On April 30, Tenure-Track Associate Professor Yang Tianpei of our school invited Associate Researcher Tang Hongyao from the Faculty of Intelligence and Computing at Tianjin University and University-Appointed Associate Professor Ma Yi from Shanxi University to deliver a special academic report in Classroom 125, East District, Nanyong Building. The report focused on cutting-edge topics such as continuous reinforcement learning, embodied foundation models, and the unified evolution of physical intelligence. The session was moderated by Yang Tianpei.

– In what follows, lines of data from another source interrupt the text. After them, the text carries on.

Computed values

Q: What does r²SCAN+rVV10 give for Ge(IO3)4 in P-1, No. 2?
A: The calculated energy band gap is 3.38 eV.

Q: What does r²SCAN+U give for CsK2NpO4 in C2/m, No. 12?
A: The magnetization is 0.14 T.

Q: What does DFT-r2SCAN give for Zr4SnGeC2 in P-6m2, No. 187?
A: The band center ε_4s − EF of occupied Ge states is -8.63 eV, the Ge 4p PDOS per atom integrated over occupied states is 2.8, the band center ε_4p − EF of occupied Ge states is -2.66 eV, the C 2p PDOS per atom integrated over occupied states is 3.3 and the band center ε_2p − EF of occupied C states is -3.38 eV.

Q: What does r²SCAN+rVV10 give for Rb3Ho2BiS6 in C2/m?
A: The effective hole mass parallel to a is 1.0 m_e, the mh* (∥ b) is 1.2 m_e and the out-of-plane hole effective mass (⊥ ab) is 13 m_e.

Q: What does DFT-r2SCAN give for Y2ScMgN in P4/mmm?
A: The Y 4d PDOS per atom integrated over occupied states is 2.2, the band center ε_4d − EF of occupied Y states is -1.57 eV, the Sc 3d PDOS per atom integrated over occupied states is 1.7, the band center ε_3d − EF of occupied Sc states is -1.80 eV, the N 2p PDOS per atom integrated over occupied states is 4.2 and the band center ε_2p − EF of occupied N states is -3.87 eV.

Q: What does DFT-r2SCAN give for Ni4PtZn3 in Pmma, No. 51?
A: The average QTAIM atomic volume of Ni is 11.4 Å^3, the average QTAIM atomic volume of Pt is 17.4 Å^3 and the average QTAIM atomic volume of Zn is 11.0 Å^3.

Task: estimate the DFT-r2SCAN result for Ir4Si5 in P21/m, No. 11.
Answer: elastic stiffness C11 349 GPa, elastic stiffness C12 164 GPa, elastic stiffness C13 123 GPa, elastic stiffness C22 341 GPa, elastic stiffness C23 132 GPa and elastic stiffness C33 440 GPa

Q: What does DFT-r2SCAN give for SrLaSn6 in P4/mmm?
A: The nearest-neighbour bond length d(La–Sn) is 3.40 Å, the shortest Sn–Sn bond length is 3.40 Å and the nearest-neighbour bond length d(Sr–Sn) is 3.40 Å.

Q: What does r²SCAN shifted to the HSE06 gap give for Ho2Te4O11 in C2/c, No. 15 (remark: 4f levels left out)?
A: The photon energy at which the direct absorption coefficient reaches 1 μm⁻¹ is 4.73 eV, the calculated absorption onset relative to the band gap is 0.11 eV, the photon energy at which the direct absorption coefficient reaches 10 μm⁻¹ is 4.85 eV, the optical absorption coefficient for vertical transitions at a wavelength of 589 nm is 0.00 per μm and the ideal solar conversion efficiency of a 0.5 micron thick PV cell without phonon-assisted absorption is 0.0 %.

Task: estimate the DFT-r2SCAN result for Mn4AuAlC2 in P-6m2, No. 187.
Answer: modulus of the C atomic spin moment with SO coupling 0.29 μ_B

Task: estimate the DFT-r2SCAN result for Sr2PdAuAs2 in P-6m2 (remark: metallic, and in good metals electrons carry most of the heat).
Answer: carrier thermal conductivity at 300 K according to the Wiedemann–Franz law 38 W/m-K, K/μ 1.98, compressional wave velocity 3.95 km s⁻¹, shear-wave speed cs 2.17 km s⁻¹, average sound velocity 2.42 km s⁻¹, Debye temperature 249 K and lower limit of lattice thermal conductivity 0.55 W/m-K

Q: What does r²SCAN+U+rVV10 give for K2CaVCl6 in Fm-3m, No. 225?
A: The calculated Eg^dir is 3.20 eV.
Calculated properties

We ran DFT-PBEsol on Cd2Mn2SeTe3 [P3m1] (remark: not the ground state; without LO-TO splitting) and found that its highest Γ-point phonon frequency is 200 cm⁻¹.
When K2PdSe2 [Immm] is calculated with DFT-r2SCAN (remark: without LO-TO splitting), the highest Γ-point phonon frequency is 230 cm⁻¹.
We ran HSE06+D3(BJ) on CS2 [R-3c] (at 4 GPa) (remark: without LO-TO splitting) and found that its highest Γ-point phonon frequency is 1614 cm⁻¹. When CS2 (Cmce) at ambient pressure is measured, the highest zone-centre phonon is 1530 cm⁻¹ (ATR infrared).
When Ba2Cu2STeSe [Cm] is calculated with DFT-HSE06 (remark: without LO-TO splitting), the highest Γ-point phonon frequency is 257 cm⁻¹.
When CrMn2Ni [Fm-3m] (+3.6% biaxial strain in the (001) plane, other dimensions held) is calculated with MEAM (force field) (remark: without LO-TO splitting), the highest Γ-point phonon frequency is 248 cm⁻¹.
When Sc3InO [Pm-3m] is calculated with DFT-r2SCAN (remark: without LO-TO splitting), the highest Γ-point phonon frequency is 455 cm⁻¹.
When GeAs2Te4 [R-3m] is calculated with r²SCAN+rVV10 (remark: without LO-TO splitting), the highest Γ-point phonon frequency is 201 cm⁻¹.
We ran DFT-r2SCAN on K2S2O5 [P2_1/m] ((001) biaxial strain, ε = -0.75%) (remark: without LO-TO splitting) and found that its highest Γ-point phonon frequency is 1180 cm⁻¹.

ordered Nb0.5Ta0.5VSe4 (space group P-1, #2) / optB88-vdW / calculated band gap: 0.00 eV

Computed values

r²SCAN predicts that an O atom (bonded to 1 In and 2 Ga; 2.98 Å from the defect) at interstitial H (charge -1; as H on metal; nearest metals In at 1.7 Å, Zn at 2.7 Å, In at 2.7 Å, Zn at 3.9 Å and Ga at 3.9 Å) in underdense amorphous InGaZnO4 of density 5.53 g/cm³ (remark: not checked against measurements; a learned potential made the glass; usually not the lowest form at this charge; includes a lasting rearrangement of the glass; without the cell's charged background, about 0.2 eV higher per unit of positive charge; with the core hole its sign may differ) has an initial-state O 1s binding-energy shift (relative to its element's mean in the defect-free film) of -0.01 eV and an initial-state O 1s binding-energy shift (relative to the same atom without the defect) of -0.28 eV.

r²SCAN predicts that an O atom (bonded to 2 In and 1 Ga; 1.82 Å from the defect) at interstitial H (charge -1; as a hydroxyl; nearest metals In at 2.4 Å, In at 2.5 Å, Ga at 2.6 Å, Zn at 2.7 Å and Zn at 2.8 Å) in amorphous phase of In-Ga-Zn-O with 3:1:2 cation stoichiometry (remark: not checked against measurements; a learned potential made the glass; metals trap two of the electrons, and in HSE06 such forms are almost never as stable as charge +1; without the cell's charged background, about 0.2 eV higher per unit of positive charge; with the core hole its sign may differ) has an initial-state O 1s binding-energy shift (relative to its element's mean in the defect-free film) of 0.09 eV and an initial-state O 1s binding-energy shift (relative to the same atom without the defect) of -0.35 eV.

r²SCAN predicts that an O atom (bonded to 2 Ga and 1 Zn; 3.61 Å from the defect) at interstitial H (charge +1; as a hydroxyl; nearest metals Ga at 2.4 Å, Ga at 2.4 Å, Ga at 2.7 Å, Ga at 2.8 Å and Ga at 3.2 Å) in amorphous phase of In-Ga-Zn-O with 1:2:1 cation stoichiometry (remark: not checked against measurements; a learned potential made the glass; includes a lasting rearrangement of the glass; without the cell's charged background, about 0.2 eV higher per unit of positive charge; with the core hole its sign may differ) has an initial-state O 1s binding-energy shift (relative to its element's mean in the defect-free film) of -0.11 eV and an initial-state O 1s binding-energy shift (relative to the same atom without the defect) of -0.21 eV.

r²SCAN gives an O atom (bonded to 4 In; 2.81 Å from the defect) at interstitial H (charge -1; as H on metal; nearest metals In at 1.8 Å, In at 2.2 Å, Ga at 2.9 Å, In at 3.0 Å and Zn at 3.7 Å) in amorphous phase of In-Ga-Zn-O with 3:1:1 cation stoichiometry (remark: not checked against measurements; a learned potential made the glass; usually not the lowest form at this charge; includes a lasting rearrangement of the glass; without the cell's charged background, about 0.2 eV higher per unit of positive charge; with the core hole its sign may differ) an initial-state O 1s binding-energy shift (relative to its element's mean in the defect-free film) of -0.16 eV and an initial-state O 1s binding-energy shift (relative to the same atom without the defect) of -0.14 eV.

DFT results

an O vacancy with added F near the interface of amorphous Al2O3 on amorphous SiO2, 1.2 Å into the amorphous Al2O3 from interface 1; HSE06 (remark: one site in one model; shallow levels aren't counted); stable charge q between the valence and conduction band edges of a-Al₂O₃: 1 e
With HSE06, we obtain for Co$_{2}$AuCuSn$_{4}$ [P$\bar{3}$m1, #164] a calculated band-gap energy of 0.00 eV.

Calculations on Fe7RhNi2 [P3m1] with r²SCAN yield a calculated band-gap energy of 0.00 eV.

Calculations on KIn$_{3}$P$_{2}$Te$_{2}$ [P$\bar{4}$m2, #115] with CAM-B3LYP yield a calculated band-gap energy of 3.68 eV.

With r²SCAN, we obtain for W$_{3}$Mo$_{4}$ [Fmm2, #42] (at p = 4 GPa) a calculated band-gap energy of 0.00 eV.

Calculations on LuInSn$_{2}$ [P4/nmm, #129] ([110]–[001] shear strain: +4.5%) with HSE06 yield a calculated band-gap energy of 0.00 eV.

Calculations on RuIrO4 [Pmn21] (-1.2% biaxial strain in the (001) plane) with LDA yield a calculated band-gap energy of 0.00 eV.

Calculations on LiZnCdGaSe$_{4}$ [I$\bar{4}$, #82] ((110)-plane biaxial strain: +2.25%) with mTASK yield a calculated band-gap energy of 2.98 eV.

Calculations on calcium hydride fluoride [F$\bar{4}$3m, #216] with DSH yield a calculated band-gap energy of 8.11 eV.

With DSH, we obtain for AuPF$_{6}$ [Fm$\bar{3}$m, #225] a calculated band-gap energy of 7.00 eV.

Experiment gives CaO (Fm-3m) a band gap of 6.9 eV (direct, optical). Calculations on rock-salt quicklime with HSE06 yield a calculated band-gap energy of 5.31 eV.

Calculations on CsFeI$_{3}$ [P6$_{3}$/mmc, #194] (ferromagnetic (0001) planes stacked antiferromagnetically) with HSE06 yield a calculated band-gap energy of 3.30 eV.

Calculations on Pd$_{2}$S [P6$_{3}$/mmc, #194] with HSE06 yield a calculated band-gap energy of 0.00 eV.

Crystal; Space group; Functional; Lattice energy [kJ mol⁻¹]
tetraarsenic pentasulfide; P2_1/m; r²SCAN+rVV10; 140.8
mercurous azide; P2_1/c; r²SCAN+rVV10; 213.7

Calculated properties

Ag3In (space group I4/mmm) by mBEEF (remark: doubtful: it includes the strain energy of another functional's geometry) -> E_f -0.07 eV per atom
B2 AlPt (space group Pm-3m, No. 221) by LDA -> D(E) averaged from about 0.4 eV below to about 0.4 eV above EF 0.346 states/eV per atom
ordered Sn0.25Si0.75 (space group I-42d, No. 122) by GFN1-xTB (tight binding) -> volume per atom 24.0 Å³/atom
Al2PtPdLaAg (space group P2/c, No. 13), (2,2) superlattice by r2SCAN+SOC -> D(E) averaged from about 0.4 eV below to about 0.4 eV above EF 0.481 states/eV per atom
Sc2Ti2GaGe (space group P4mm), 1 + 1 superlattice by optPBE-vdW -> R(589 nm) 52.00 %, 589 nm refractive index 2.970, Im(ñ) at 589 nm 2.998, 193 nm refractive index 1.427, Im(ñ) at 193 nm 2.585
Co2Ta (space group Cmmm, No. 65) by r2SCAN -> density 13.30 g/cm³, mean NN distance 2.517 angstrom, cell length a 3.659 angstrom, cell length b 11.41 angstrom, cell parameter along the c axis 3.574 angstrom, average nearest-neighbor distance around Co (CN = 12) 2.591 angstrom [measured: Co2Ta (α, MgZn2 type, P63/mmc): density 12.73 g/cm³ (X-ray density, X-ray diffraction)]
Pd4YCaSi2P2 (space group Pmn21, No. 31), (2,2) superlattice by r2SCAN -> E_f -0.98 eV per atom
ZrSn (space group Cmcm) by PBEsol -> D(E) averaged from about 0.4 eV below to about 0.4 eV above EF 0.490 states/eV per atom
DFT results

When a neutral P vacancy (site 3 of 4) in InAl2P3 (R3) (48-atom cell) is calculated with DFT-PBEsol, the net magnetic moment of the simulation cell (spin only) is 1 μ_B and the largest local spin magnetic moment μ_spin is 0.065 μ_B.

First-principles data

According to r2SCAN, the (1 0 0) surface plane of BeSe (beryllium selenide) (space group P42/mnm, tetragonal) (Be-terminated, with Se beneath) has a tensile surface stress averaged over directions of 0.6 N/m.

Calculated properties

[HSE06 with spin–orbit coupling] Sr2Sn(Se4)(OH)6·6H2O (space group P-1): 900 K conductivity-to-relaxation-time ratio (undoped) = 0.0019 ×10¹⁸ per Ω m s
[r2SCAN] Ba3Al(BO3)3 (space group No. 148): cV(298 K) = 0.434 J/g·K
[r2SCAN] Rb2PdC2 (space group No. 164): strongest IR peak position = 307 cm⁻¹, intensity of the strongest infrared line = 137 km/mol, total IR intensity = 348 km/mol, maximum polar-mode LO frequency ωLO = 510 cm⁻¹
[r²SCAN and r²SCAN+rVV10] Cs2Te5 (space group No. 63): maximum polar-mode LO frequency ωLO = 172 cm⁻¹
[r2SCAN] AgPtPS2 (space group No. 36): optical permittivity ε_opt = 14.0, ionic permittivity = 2.99, n = 3.74, birefringence = 0.275, normal-incidence reflectance below the band gap = 0.334, electronic polarisability = 17.8 Å³ per formula unit
[r²SCAN+U] SrFe2(SO3)4 (space group P2/m), at 300 K: cubic-to-harmonic force ratio in percent at classical thermal displacements = 15, four-phonon percentage of the total scattering rate of heat-carrying phonons = 13, percentage of lattice thermal conductivity from wave-like tunnelling = 11
[PBEsol with spin–orbit coupling] TiSb2 (space group No. 140): ħω_p = 1.6 eV, root mean square electron velocity on the Fermi surface = 0.33 ×10⁶ m/s, sum of the spin-up and spin-down DOS at the Fermi energy = 0.20 per eV per atom, EPC constant λ = 0.10, transport electron-phonon coupling constant = 0.11, λtr-weighted median phonon energy = 15 meV
[r2SCAN] aluminate sodalite Sr4Al6O12Se (remark: without LO-TO splitting): ω_max(Γ) = 937 cm⁻¹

Formula & Symmetry & Method & net magnetic moment μ [μ_B/atom] & expt. \\
\hline
perovskite gadolinium nickelate & Pnma & PBE+U & 1.60 & saturation moment per atom 1.5 μB (powder, in a saturating field, 2 K, magnetization to 14 T) \\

low-density amorphous structure of InGaZnO₄ at 5.24 grams per cubic centimetre, O atom (bonded to 2 In and 1 Ga; 3.69 Å from the defect) at interstitial H (charge -1; as a hydroxyl; nearest metals Zn at 2.5 Å, In at 2.5 Å, In at 2.6 Å, Zn at 2.6 Å and In at 3.6 Å) by LAK on r²SCAN geometries (remark: such values missed their lab check; a learned potential made the glass; metals trap two of the electrons, and in HSE06 such forms are almost never as stable as charge +1; includes a lasting rearrangement of the glass) -> ¹⁷O NMR quadrupolar coupling parameter C_Q 5.42 MHz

Computed values

formula  space group  case  method  m_e* [m₀]
chalcopyrite magnesium silicon nitride  -  +1% axial strain along [001] at fixed cross-section  PBEsol  0.42
SnTiPb2O6  I4mm, tetragonal  under biaxial strain of +1.5% in the (001) plane, other dimensions fixed  PBE  0.78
First-principles data

CrCu₂Rb₂Te₄ in C2/m, No. 12 by r2SCAN+rVV10 -> rubidium 4p occupation number per atom 6.0, centre of gravity of the occupied Rb 4p states with respect to the Fermi energy -11.73 eV, copper 3d occupation number per atom 9.8, centre of gravity of the occupied Cu 3d states with respect to the Fermi energy -2.44 eV, chromium 3d occupation number per atom 4.8, centre of gravity of the occupied Cr 3d states with respect to the Fermi energy -2.08 eV
La2Pt9Ga16 in Immm by r²SCAN -> density of states at the Fermi level 0.31 per eV per atom
AlNiGd₃S₇ in P6₃, No. 173 by r²SCAN -> basal-plane hole effective mass 4.6 mₑ, effective mass of holes in the c direction 2.9 mₑ
Au₃Mg₂Ca₃ in P6₃/mcm, No. 193 by r²SCAN -> real part of the dielectric function at 633 nm -11, ε_2 at 633 nm 13
Ba₃Li₄P₄ in Immm, No. 71 by r2SCAN shifted to the HSE06 gap -> n(0) 2.77, ε_inf 7.66, refractive index at 589 nm 3.10, long-wavelength Δn 0.062, optical anisotropy Δn (589 nm) 0.207, absorption threshold for vertical transitions at α = 1 μm⁻¹ 1.73 eV
BiPb₂F₁₁ in Ibam, No. 72 by r²SCAN -> computed min. direct gap 2.34 eV, computed SOC-corrected band gap 1.56 eV
Mo2(PO4)3 in P1 by r2SCAN+U -> valence-band hole effective mass at an angle of 19° to the reciprocal axis c* 3.3 mₑ, m* of holes at 10° from the a-axis 4.0 mₑ, hole effective mass m_h* at 20° to the [011] axis 22 mₑ
Cu₃FrSeS in P3m1, No. 156 by r2SCAN+rVV10 -> mean atoms-in-molecules (AIM) charge on Fr 0.83 e, mean atoms-in-molecules (AIM) charge on Cu 0.28 e, mean atoms-in-molecules (AIM) charge on Se -0.76 e, mean atoms-in-molecules (AIM) charge on S -0.89 e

Tang Hongyao, in his talk titled Dynamic Reinforcement Learning under Continuous Change, shared his latest research findings. He pointed out that while current artificial intelligence methods have achieved good performance in well-defined and stable tasks, how to maintain effective and stable learning in scenarios where data distributions, environments, or task objectives continuously change remains a major challenge for AI towards continuous evolution. He introduced the dynamics of reinforcement learning under continuous change, with a focus on several key aspects: the evolution of policy networks in low-dimensional parameter spaces, latent space policy modulation methods, the chaining effects of network perturbation in continual reinforcement learning and corresponding regularization methods, as well as the mechanisms of plasticity loss in reinforcement learning under non-stationary conditions. These insights provide new research perspectives for understanding deep reinforcement learning processes and enhancing the continual learning capabilities of intelligent agents.
Ma Yi delivered an in-depth report on the topic of A Unified Evolutionary Framework for Physical Intelligence Based on Embodied Foundation Models. He introduced Embodied-R1.5, a unified embodied foundation model proposed by his team. This model integrates core capabilities such as embodied cognition, spatial reasoning, task planning, embodied error correction, and precise localization, achieving leading performance on multiple embodied VLM benchmarks and VLA evaluation suites. During his talk, Ma highlighted the model's innovative designs in data construction, reinforcement fine-tuning, multi-task reinforcement learning training strategies, and the Planner-Grounder-Corrector closed-loop autonomous framework. He also demonstrated its application potential in real-world experiments, including zero-shot long-horizon autonomous manipulation across different robot embodiments, tool function understanding, and complex multi-step reasoning.
Faculty and students in attendance actively raised questions on topics such as the stability of continuous reinforcement learning, training paradigms for embodied foundation models, cross-embodiment generalization capabilities, and the deployment of real-world robotic tasks. The two experts drew on their own research findings and application experience to provide in-depth answers, leading to a discussion that was both thorough and highly insightful.